Rising temperatures in the Arctic have caused the Barnes Ice Cap to melt at an extraordinary pace, and nothing short of removing carbon dioxide from the atmosphere can prevent it from completely disappearing, according to a new study modeling the ice cap’s behavior.

Under a business-as-usual greenhouse gas emissions scenario, the study’s authors project the ice cap will disappear within the next 300 years. For even the most conservative greenhouse gas trajectories where emissions decline substantially after 2020, the ice cap will still disappear in less than 500 years, according to the study.

The results provide compelling evidence that the current level of warming is almost unheard of in the past 2.5 million years, according to the study’s authors.

“This is the disappearance of a feature from the last glacial age, which would have probably survived without anthropogenic greenhouse gas emissions,” said Adrien Gilbert, a glaciologist at Simon Fraser University in British Columbia, Canada, and lead author of the new study published in Geophysical Research Letters, a journal of the American Geophysical Union.

Melting of the Barnes Ice Cap would likely have negligible impacts on sea level rise or the environment, but its end could herald the dissolution of larger ice sheets, according to the study’s authors.

“The fact that it’s disappearing is a minor scientific curiosity,” said Gifford Miller, a glacial geologist at the University of Colorado Boulder and co-author of the new study. “But its disappearance carries information about the really big ice caps. Given enough time on the path we’re currently following, then large portions of the Greenland Ice Sheet may also be at risk of disappearing, and that’s a big deal.”

A map of the Barnes Ice Cap resting on Baffin Island, Canada.
Credit: Jeff Schmaltz/NASA Earth Observatory.
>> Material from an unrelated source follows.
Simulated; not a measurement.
{"formula": "ScPt", "space_group": "Pm-3m", "property": "relaxed structure and ground state", "method": {"name": "AM05", "program": "VASP 6.6.1", "in_general": "The crystal is relaxed with density functional theory in VASP, a plane-wave PAW code, using AM05, a GGA functional, with spin. DFT starts from a learned potential's guess (PET-MAD or PET-OMat) where that lies near the starting structure, and from the starting structure too where the guess goes far. A few collinear magnetic orders are tried wherever a moment survives, and the relaxation keeps the starting symmetry unless such an order lowers it. All this is at 0 K, for perfectly ordered crystals, without zero-point energy, spin–orbit coupling, a Hubbard U or long-range dispersion forces. VASP gives the energies, forces and stresses, and our own optimiser moves the atoms and the cell, with the stress corrected for the finite cutoff."}, "values": {"volume_Å3_per_atom": 17.28, "density_g_per_cm3": 11.53, "formation_energy_eV_per_atom": -1.174, "band_gap_eV": 0.0, "magnetic_order": "none"}, "structure": {"cell": {"a": 3.257}, "sites": [["Sc", "1a", 0, 0, 0], ["Pt", "1b", 0.5, 0.5, 0.5]], "relaxed_in": "AM05", "starting_structure": "a measured one from the Crystallography Open Database", "before_relaxation": {"space_group": "Pm-3m", "cell": {"a": 3.268}, "sites": [["Sc", "1a", 0, 0, 0], ["Pt", "1b", 0.5, 0.5, 0.5]]}}, "measured": ["Measured at an unlisted temperature: a = 3.268 Å (Physical Review, Section A 137, 119, 1965; COD 1523662). The relaxed volume is 1.0% smaller."], "notes_on_the_results": {"notes": ["Relaxed ScPt: space group Pm-3m, 2 atoms in the primitive cell, 17.28 Å³ per atom, 11.53 g/cm³", "Neighbours: Sc has 8 Pt at 2.82 Å and 6 Sc at 3.26 Å. Pt has 8 Sc at 2.82 Å and 6 Pt at 3.26 Å.", "Formation energy: −1.174 eV per atom, from hcp Sc (space group P6_3/mmc) and fcc Pt (space group Fm-3m).", "Magnetism: no moments. No lower state came from starting with parallel spins.", "Band gap (AM05): none, so it is a metal. The density of states at the Fermi level, averaged over about 0.1 eV, is 0.64 per eV per atom."]}, "run_times": {"this_calculation": ["VASP, AM05 single point, 3 runs (2 atoms, light settings): from 10 s (1,024 k-points) to 18 s (128 k-points, spin-polarised) on 16 vCPUs, summing to 41 s.", "The learned potential PET-OMat, finite-difference Hessian to precondition DFT's relaxation, 2 runs (2 atoms): 8 to 15 s each on 4 vCPUs.", "VASP, AM05 relaxation, 2 runs (2 atoms): 19 s (1,372 k-points, 2 steps) and 37 s (3,456 k-points, 3 steps) on 16 vCPUs (AMD EPYC).", "VASP, AM05 single point with band energies (2 atoms, 1,372 k-points, bands at 140 k-points): 13 s on 16 vCPUs (Intel Xeon).", "Together these used 31 vCPU-minutes."]}}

Melting at a not-so-glacial pace

The Laurentide Ice Sheet covered millions of square miles of North America episodically since the start of the Quaternary Period roughly 2.5 million years ago. The ice sheet grew and shrank over time as Earth went through various climate cycles, but started retreating around 14,000 years ago when Earth’s climate warmed considerably. The receding ice stabilized about 2,000 years ago as the Barnes Ice Cap, a Delaware-sized chunk of ice on Baffin Island in the Canadian Arctic.

The Barnes Ice Cap remained the same size for the past 2,000 years until the effects of recent warming caught up with it.
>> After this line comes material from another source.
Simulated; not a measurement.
{"formula": "Ba3Gd4O9", "space_group": "R32", "property": "Mössbauer parameters", "of": {"nucleus": "155Gd"}, "method": {"name": "r²SCAN", "program": "dft", "known_error": "In our tests its isomer shifts missed 17 measured ones by 0.02 mm/s on average, of a range of 0.7."}, "notes": ["The parameters are for atoms at rest. Velocities are for the γ ray of 86.5 keV. The coupling is eQVzz, for the ground level's tabulated quadrupole moment Q of +1270 mb (Stone, IAEA, INDC(NDS)-0833, 2021). A site's number counts its element's sites in the structure's order.", "The isomer shift is against a source in SmPd₃, from the density at the nucleus by a straight line that is fitted to the measured shifts of 17 sites. Thirteen of those sites are in closely related silicides, and none is in an oxide. In our tests on three metals, Vzz was 0.4 to 1.6 times the measured one.", "Spin–orbit coupling is left out, which can move the gradients at and beside Gd. In our tests it moved some heavy elements' by next to nothing, and Bi's in Bi₂Se₃ by over half.", "The gradients are those of the magnetic state, whose order, uneven filling of the orbitals or slight distortion can give a site a gradient or an asymmetry that the structure's symmetry forbids.", "The remaining notes are on the crystal's structure and ground state.", "The gap in r²SCAN is typically 20 to 30% too narrow, by our tests.", "r²SCAN can choose the wrong magnetic order, or give one to a crystal that really has none."], "caution": "The crystal's structure or ground state is in some doubt; see the notes after the results.", "values": {"sites": {"Gd1": {"isomer_shift_mm_per_s": 0.45, "quadrupole_coupling_mm_per_s": -4.62, "Vzz_1e21_V_per_m2": -10.5, "asymmetry": 0, "Vzz_axis": "along c"}, "Gd2": {"isomer_shift_mm_per_s": 0.43, "quadrupole_coupling_mm_per_s": -4.14, "Vzz_1e21_V_per_m2": -9.41, "asymmetry": 0, "Vzz_axis": "along c"}}, "mean_isomer_shift_mm_per_s": 0.44}, "structure": {"cell": {"a": 6.166, "c": 25.814}, "sites": [["Ba", "3a", 0, 0, 0], ["Ba", "6c", 0, 0, 0.4163], ["Gd", "6c", 0, 0, 0.1557], ["Gd", "6c", 0, 0, 0.2818], ["O", "9d", 0.4266, 0, 0], ["O", "18f", 0.0134, 0.5805, 0.4438]], "relaxed_in": "r²SCAN", "starting_structure": "a calculated one, made by putting other elements into a structure from the Materials Project or the Crystallography Open Database and relaxing it with the learned potential PET-OMat"}, "ground_state": {"method": "r²SCAN", "program": "dft", "energy_above_hull_meV_per_atom": 33, "magnetic_order": "antiferromagnetic", "kind_of_order_is_decided_in_this_method": false}, "notes_on_the_results": {"notes": ["No hyperfine field is given, since in our tests at Eu and Gd its contact part was 3 to 8 times the whole measured field.", "The remaining notes are on the crystal's structure and ground state.", "The magnetic order is undecided, since the lowest states are too close to rank with confidence.", "The gap depends on the order: in r²SCAN and on the same k-points, another state, with a net moment of 14.0 μB per formula unit, has a gap that is 0.19 eV narrower."]}, "run_times": {"this_property": ["r²SCAN single point with electric field gradients (16 atoms, 196 k-points, spin-polarised): 39 s on 16 vCPUs (AMD EPYC)."]}}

Miller was doing research on Baffin Island in 2009 when he realized the ice cap had noticeably shrunk compared to images of it from a few decades ago. He then recruited Adrien Gilbert and Gwenn Flowers from Simon Fraser University to develop a model for determining how the ice cap might behave in the future.

Glaciologist Roger Hooke drilled a hole into the Barnes Ice Cap in 1978 and cased it with pipes to measure internal strain in the ice cap. When he finished, the pipes stuck out above the ice by about 0.5 m (1.5 feet). When Miller visited the ice cap in July 2010, at least 32 m (100 feet) of pipe lay on the ground (broken, as shown here). That would equate to an average of about 1 meter (3 feet) of ice lost per year.
Credit: Gifford Miller.

In the new study, the researchers used the model to estimate when the ice cap would disappear under different greenhouse gas emissions scenarios. They found the ice cap is melting at all elevations and they project it to be gone within 200-500 years under all future emissions scenarios.

The researchers also collected rock samples around the ice cap to determine whether it had shrunk to a similar size at other times during its history.

They found it to be extremely rare for the Barnes Ice Cap to completely disappear, even during warm interglacial periods. The rock samples showed the ice cap shrunk to its current size only three times and disappeared no more than twice in the past 2.5 million years.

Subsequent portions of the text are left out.